The owner of the Valla Beach Bakery at Nambucca Heads, Emily McCurley, said her customers yesterday morning had been angered by yet more highway carnage and the resulting disruptions.
“The reaction has been ‘held up on the highway again’ and the fact they’ve had to go past another fatal accident,” she said.
“You’re just very relieved that it’s not somebody you know or an employee who has lost their life.
“There’s just been too much death on the highway. A new road I suppose is the solution but that’s a fair way off.”
The Urunga SES was greeted by the chilling sight of flashing lights and an upside-down truck when they arrived at yesterday’s accident.
The smash happened on a notorious stretch of the Pacific Highway about 300 metres north of the Hungry Head turnoff.
Police said the driver of a southbound semi-trailer laden with ice-cream was travelling at an unknown speed in an 80km/h zone when he lost control on a left-hand bend.
The prime-mover crossed to the wrong side of the road and the truckie was unable to regain control.
The big rig toppled onto its side and slid along the road, slammed into a guard rail and careered upside down into a ditch.
The driver, who was still being positively identified yesterday, is believed to be aged 38, from Sydney.

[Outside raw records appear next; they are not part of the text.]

Computed values

BiSbSTe2 (space group No. 160), two-dimensional structure, 3-layer slab | PBE+D3(BJ) (remark: doubtful: the gap is so narrow that the bands may be crossed or inverted) | theoretical band gap 0.03 eV
AlTaO4 (110) (space group No. 109), d_slab = 4.6 Å | HSE06@PBE | ionization potential 9.23 eV
BN (space group No. 187), two-dimensional structure, 1 layer thick | PBE0 | theoretical smallest direct gap 6.824 eV [experimental value: BN (hexagonal (layered), P63/mmc): smallest direct gap = 6.42 eV (film, 300 K, photocurrent excitation spectroscopy)]
InGa2As3 (space group No. 1), neutral gallium vacancy defect (site 3 of 4), supercell of 24 atoms | LDA | mean outward shift of the defect site's first shell of neighbours -0.283 Å | largest shift of a host atom 0.389 Å
TaAl4 (space group C2/m) | WC | density of states within about 0.4 eV of the Fermi level 0.509 states/eV per atom
A15 Nb3Ga (space group No. 223) | PW91 | density of states within about 0.4 eV of the Fermi level 1.267 states/eV per atom
FeCl3, two-dimensional structure | PBE | largest spin moment on one atom 3.788 μB
Mg3O2Se (space group P-3m1), (11-20) surface, 8.3 Å film | SevenNet-l3i5 (machine-learned potential) | surface energy 0.40 J/m2
Ca2AuN (space group P21/m), neutral Ca vacancy (4-fold site), 32-atom cell, from the pure elements | vdW-DF-C09 (remark: doubtful: it includes the strain energy of another functional's geometry) | formation energy 5.08 eV
PbGe2C (space group P-6m2), (11-20) surface, 3.9 Å film | PBE | work function 4.30 eV
ringwoodite (Mg2SiO4), gallium substitutional on silicon, doped with 25% gallium | HSE06 | theoretical widest gap near the Fermi level 5.615 eV | theoretical gap between filled and empty levels 0.000 eV | net spin moment of the cell 1 μB | largest spin moment on one atom 0.199 μB [experimental value: undoped Mg2SiO4 (forsterite, Pnma): optical gap = 7.5 eV (single crystal, onset of absorption, possibly excitonic, band gap may be higher, optical transmission)]
delafossite CuInO2, neutral oxygen interstitial, supercell of 28 atoms | PBEsol | largest shift of a host atom 0.256 Å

He was the sole occupant and died at the scene, police said.
His load was strewn along the table drain and the accident resulted in massive delays for highway commuters.
Paramedics, police, the SES and the RFS attended along with crime scene officers.
RTA crews kept one highway lane open initially but they were forced to close it as they began the extensive salvage and clean-up operation, which took most of the day.
Traffic was banked up for at least five kilometres either side of the accident zone and traffic diversions were in place through Hungry Head.
The horror smash follows a three-car pile-up on the same stretch of road on Saturday when as many as four people were injured.
On that occasion, the high-speed head-on happened near Dalhousie Creek at 7.50am when a 26-year-old woman driving a Holden Commodore travelling south collided with a Mitsubishi Magna with two 59-year-old occupants.
A grey Ford Falcon, driven by a 32-year-old local doctor was also involved.
The Pacific Highway was closed for five hours with traffic banked up to 10km in both directions.